Darondo: Let My People Go
Last year's R&B rarities compilation Gilles Peterson Digs America jumped from highlight to highlight, beginning with the first song, "Didn't I," by little-remembered Bay Area player Darondo. A colorful character with a shady past, Darondo released three 45s in the early '70s, working essentially as an amateur. Aside from a brief stint as a local cable-TV personality more than 25 years ago, Darondo has shied away from show business, but his legend endures in large part because of the curious magic of those three singles. Their unforced synthesis of the era's dominant soul and funk styles helped measure the magnitude of artists like Marvin Gaye, Curtis Mayfield, Isaac Hayes, and James Brown, just by standing in their shadows.

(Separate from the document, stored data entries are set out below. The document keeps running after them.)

DFT results

With r2SCAN, we obtain for MgHgSi2P4 (I-4) (temperature: 900, carriers: holes, doping: 19) a best-to-worst-axis S²σ ratio at 900 K from AMSET, at the hole concentration that maximises the best-axis S²σ of 1.2, a p-type zT_max at 900 K for an assumed κ_lat of 1.53, a hole deformation potential of 1.4 eV, an ε_∞ (AMSET input) of 9.7, a static dielectric constant used in AMSET of 12.7 and an effective POP energy of 34 meV.

Calculations on CaCoTi(PO₄)₃ (R3c) with r²SCAN+U (remark: without scattering by spins) yield a κ_L along a at 300 K (BTE, r2SCAN+U) of 1.95 W m-1 K-1, a lattice contribution to the thermal conductivity along b at 300 K (Peierls–Boltzmann equation, r2SCAN with a Hubbard U correction) of 1.95 W m-1 K-1, a phonon thermal conductivity in the c direction at 300 K from the BTE with r2SCAN+U force constants of 1.89 W m-1 K-1, a lattice thermal conductivity along the most conductive direction at 300 K (BTE, r2SCAN+U) of 1.95 W m-1 K-1 and a directionally averaged isotopically pure lattice thermal conductivity κ_lat at 300 K from the Boltzmann transport equation with r²SCAN+U of 1.93 W m-1 K-1.

Calculations on GdHI₂ (P6₃/mmc) with HSE06 (remark: without spin-orbit coupling) yield an electron Fermi-surface complexity factor calculated with the HSE06 hybrid functional of 7.2, a HSE06 conduction-band effective mass in the light-mass direction of 0.50 m_e, a maximum eigenvalue of the electron effective mass tensor at the HSE06 level of 1.65 m_e, a HSE06 minimum direct CB1–CB2 splitting near the CBM of 0.00 eV, an assured Fermi surface complexity factor for electrons from HSE06 of 4.6 and an assured DOS mass m_d* for electrons from HSE06 of 2.50 m_e.

Calculations on ordered Mg₂In₂.₅Ga₀.₅ (P1̄) with anisotropic Eliashberg theory in r²SCAN yield a T_c (anisotropic Eliashberg, r2SCAN, any SOC correction included) of 1.7 K.

With r2SCAN, we obtain for BaSn2 (P63/mmc) a ρ(300 K) of 55 micro-ohm cm.

Calculations on MnPtAsO₆ (P3̄1c) with r2SCAN yield a density of 7.61 g/cm^3, an E_hull (compound itself excluded from the hull) of 54 meV/atom and a cohesive energy per atom of 4.46 eV/atom.

With r2SCAN, we obtain for HfZrNiP (P2₁/m) an average volume per atom of 16 Å3/atom.

With PBEsol, we obtain for AlAs an incompressibility of 72 GPa. In experiments on it, the bulk modulus is 74 GPa (X-ray diffraction in a diamond anvil cell).

Calculations on the (101̄1) surface plane of SrBe₃O₄ (P6̄2c) with r2SCAN yield a surface energy per unit area of 1.3 J/m².

Calculations on Tm₂Sc₃S₆ (C2/m) with r2SCAN yield a r2SCAN square-wire resistivity ρ (w = 8 nm, T = 300 K, any SOC correction included) of 46.1 micro-ohm cm, an electron Drude lifetime τ_D at T = 300 K from r2SCAN, with spin–orbit correction if any of 9.4 fs, a phonon-limited resistivity at 77 K from the Ziman formula (r2SCAN, including any spin-orbit correction) of 3.52 micro-ohm cm, a r2SCAN plasma energy including any spin-orbit correction of 4.32 eV, a relative increase in electron-phonon resistivity with temperature at 300 K in r²SCAN (spin-orbit correction included, if any) of 0.379 % per K and a resistivity anisotropy ρ_max/ρ_min of 1.37.

Calculations on AgCdInS₃ (Cm) with r²SCAN+rVV10 yield a shear elastic modulus of 14 GPa and a Young's modulus (Y) of 38 GPa.

Calculations on La3P2S (Immm) with r2SCAN yield a r2SCAN square-wire resistivity ρ (w = 8 nm, T = 300 K, any SOC correction included) of 41.0 micro-ohm cm, a Drude relaxation time at 300 K of 17.4 fs, a phonon-limited resistivity at 77 K from the Ziman formula (r2SCAN, including any spin-orbit correction) of 2.64 micro-ohm cm, a plasma energy ħω_p (r2SCAN) of 3.77 eV, a relative increase in electron-phonon resistivity with temperature at 300 K in r²SCAN (spin-orbit correction included, if any) of 0.374 % per K and a r2SCAN electrical resistivity anisotropy ratio (max/min, including any SOC correction) of 1.07.

Calculations on the (11-28) surface of Sr3SbBO3 (P63/mmc) with r²SCAN+rVV10 yield an ionization potential (IP) of 3.3 eV.

With r²SCAN, from the optical spectrum, we obtain for SrYPd (P2₁/c) a plasma frequency of the conduction electrons of 2.07 eV.

With r2SCAN, we obtain for Sc₂VRe₃ (R3̄m) a shear elastic modulus of 79 GPa and a Young's modulus (Y) of 209 GPa.

With r²SCAN+rVV10, we obtain for Sc₃SbTe₂ (Immm) an average volume per atom of 25 Å3/atom.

Computed values

N4 Sc1 Ti3 (#166), spin-orbit: if heavy | DFT (r2SCAN) | logarithmic mean energy of the phonons that couple in r2SCAN, with any correction for spin-orbit coupling: 34.4 meV | London penetration depth without defects in r2SCAN, with any correction for spin-orbit coupling: 45 nm | coherence length without defects in r2SCAN, with any correction for spin-orbit coupling: 84 nm | spread of the superconducting gap over the Fermi surface in r2SCAN, with any correction for spin-orbit coupling: 38 % | product of λ and the phonons' mean square energy in r2SCAN, with any correction for spin-orbit coupling: 1102 meV² | depairing current density without defects: 60 MA/cm²
Ga3 Zr1 (#139), spin-orbit: if heavy | DFT (r2SCAN) | logarithmic mean energy of the phonons that couple in r2SCAN, with any correction for spin-orbit coupling: 14.4 meV | product of λ and the phonons' mean square energy in r2SCAN, with any correction for spin-orbit coupling: 97 meV²
Ga3 Mg1 Y1 (#119), spin-orbit: if heavy | DFT (r2SCAN) | logarithmic mean energy of the phonons that couple in r2SCAN, with any correction for spin-orbit coupling: 12.0 meV | London penetration depth without defects in r2SCAN, with any correction for spin-orbit coupling: 52 nm | coherence length without defects in r2SCAN, with any correction for spin-orbit coupling: 131 nm | spread of the superconducting gap over the Fermi surface in r2SCAN, with any correction for spin-orbit coupling: 37 % | product of λ and the phonons' mean square energy in r2SCAN, with any correction for spin-orbit coupling: 167 meV² | thermodynamic critical field at 0 K: 37 mT
α-magnesium, spin-orbit: if heavy | DFT (r2SCAN) | logarithmic mean energy of the phonons that couple in r2SCAN, with any correction for spin-orbit coupling: 21.0 meV | product of λ and the phonons' mean square energy: 132.9 meV²
CaNi4In6 (P-6m2), spin-orbit: if heavy | DFT (r2SCAN) | logarithmic mean energy of the phonons that couple in r2SCAN, with any correction for spin-orbit coupling: 13.1 meV | product of λ and the phonons' mean square energy in r2SCAN, with any correction for spin-orbit coupling: 50 meV²
Sc2ZrN3 (P-3m1), spin-orbit: if heavy | DFT (r2SCAN) | logarithmic mean energy of the phonons that couple in r2SCAN, with any correction for spin-orbit coupling: 40.9 meV | London penetration depth without defects in r2SCAN, with any correction for spin-orbit coupling: 47 nm | coherence length without defects in r2SCAN, with any correction for spin-orbit coupling: 1407 nm | product of λ and the phonons' mean square energy in r2SCAN, with any correction for spin-orbit coupling: 856 meV²
Al2 As1 Ca3 Ge1 (#44), spin-orbit: if heavy | DFT (r2SCAN) | logarithmic mean energy of the phonons that couple in r2SCAN, with any correction for spin-orbit coupling: 12.9 meV | London penetration depth without defects in r2SCAN, with any correction for spin-orbit coupling: 103 nm | coherence length without defects in r2SCAN, with any correction for spin-orbit coupling: 42 nm | spread of the superconducting gap over the Fermi surface in r2SCAN, with any correction for spin-orbit coupling: 97 % | product of λ and the phonons' mean square energy in r2SCAN, with any correction for spin-orbit coupling: 213 meV² | depairing current density without defects: 22.7 MA/cm²
S2 Sc4 Si1 (#36), spin-orbit: if heavy | DFT (r2SCAN) | logarithmic mean energy of the phonons that couple in r2SCAN, with any correction for spin-orbit coupling: 19.6 meV | London penetration depth without defects in r2SCAN, with any correction for spin-orbit coupling: 105 nm | coherence length without defects in r2SCAN, with any correction for spin-orbit coupling: 1090 nm | product of λ and the phonons' mean square energy: 225 meV²
Al3 Cu1 Ni4 (#65), spin-orbit: if heavy | DFT (r2SCAN) | logarithmic mean energy of the phonons that couple in r2SCAN, with any correction for spin-orbit coupling: 19.5 meV | product of λ and the phonons' mean square energy in r2SCAN, with any correction for spin-orbit coupling: 137 meV² | depairing current density without defects: 0.00 MA/cm²
Al1 B2 Ti2 (#187), spin-orbit: if heavy | DFT (r2SCAN) | logarithmic mean energy of the phonons that couple in r2SCAN, with any correction for spin-orbit coupling: 33.9 meV | product of λ and the phonons' mean square energy in r2SCAN, with any correction for spin-orbit coupling: 309 meV² | depairing current density without defects: 0.00 MA/cm²
N3 Sc2 Ti1 (#164), spin-orbit: if heavy | DFT (r2SCAN) | logarithmic mean energy of the phonons that couple in r2SCAN, with any correction for spin-orbit coupling: 40.0 meV | London penetration depth without defects in r2SCAN, with any correction for spin-orbit coupling: 53 nm | coherence length without defects in r2SCAN, with any correction for spin-orbit coupling: 1667 nm | product of λ and the phonons' mean square energy in r2SCAN, with any correction for spin-orbit coupling: 822 meV² | depairing current density without defects: 2.19 MA/cm²
C1 N3 Ti8 (#65), spin-orbit: if heavy | DFT (r2SCAN) | logarithmic mean energy of the phonons that couple in r2SCAN, with any correction for spin-orbit coupling: 32.6 meV | product of λ and the phonons' mean square energy: 492 meV²
Ti3ON (C2/m), spin-orbit: if heavy | DFT (r2SCAN) | logarithmic mean energy of the phonons that couple in r2SCAN, with any correction for spin-orbit coupling: 23.4 meV | London penetration depth without defects: 76 nm | coherence length without defects in r2SCAN, with any correction for spin-orbit coupling: 53 nm | spread of the superconducting gap over the Fermi surface in r2SCAN, with any correction for spin-orbit coupling: 43 % | product of λ and the phonons' mean square energy in r2SCAN, with any correction for spin-orbit coupling: 671 meV²
Mo3Al2Si4 (C222), spin-orbit: if heavy | DFT (r2SCAN) | logarithmic mean energy of the phonons that couple in r2SCAN, with any correction for spin-orbit coupling: 29.3 meV | London penetration depth without defects in r2SCAN, with any correction for spin-orbit coupling: 96 nm | coherence length without defects in r2SCAN, with any correction for spin-orbit coupling: 567 nm | product of λ and the phonons' mean square energy in r2SCAN, with any correction for spin-orbit coupling: 420 meV²
N3 Y1 Zr2 (#164), spin-orbit: if heavy | DFT (r2SCAN) | logarithmic mean energy of the phonons that couple in r2SCAN, with any correction for spin-orbit coupling: 32.4 meV | London penetration depth without defects in r2SCAN, with any correction for spin-orbit coupling: 41 nm | coherence length without defects in r2SCAN, with any correction for spin-orbit coupling: 116 nm | spread of the superconducting gap over the Fermi surface in r2SCAN, with any correction for spin-orbit coupling: 46 % | product of λ and the phonons' mean square energy in r2SCAN, with any correction for spin-orbit coupling: 1007 meV² | thermodynamic critical field at 0 K: 54 mT
LaIn3 (Pm-3m), spin-orbit: if heavy | DFT (r2SCAN) | logarithmic mean energy of the phonons that couple in r2SCAN, with any correction for spin-orbit coupling: 9.5 meV | London penetration depth without defects in r2SCAN, with any correction for spin-orbit coupling: 42 nm | coherence length without defects in r2SCAN, with any correction for spin-orbit coupling: 505 nm | spread of the superconducting gap over the Fermi surface in r2SCAN, with any correction for spin-orbit coupling: 30 % | product of λ and the phonons' mean square energy: 70.1 meV²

The nine-song compilation Let My People Go assembles the A and B sides of Darondo's three 45s along with three recently unearthed demos, and it's a surprisingly diverse collection, given the short amount of time Darondo was a working musician. Between the title track's politicized Afrobeat, the lascivious funk grinder "Legs," and the Latin-tinged confessional "How I Got Over," Let My People Go practically catalogs the sounds of the inner city circa 1972. But Darondo wasn't just an opportunistic copycat (though his lush string hangings and cooing background singers echoed the commercial trends of the day), and he wasn't kitschy (though his songs sometimes lurch out of tune, goaded by his wrenching falsetto). The x-factor in all of these tracks is Darondo's idle, jazzy guitar, which has the intimate quality of a man sitting on the edge of his bed. If anything gives Darondo's songs their feeling of off-the-cuff R&B homage, it's the sense that he slapped them together just so he could pick a while.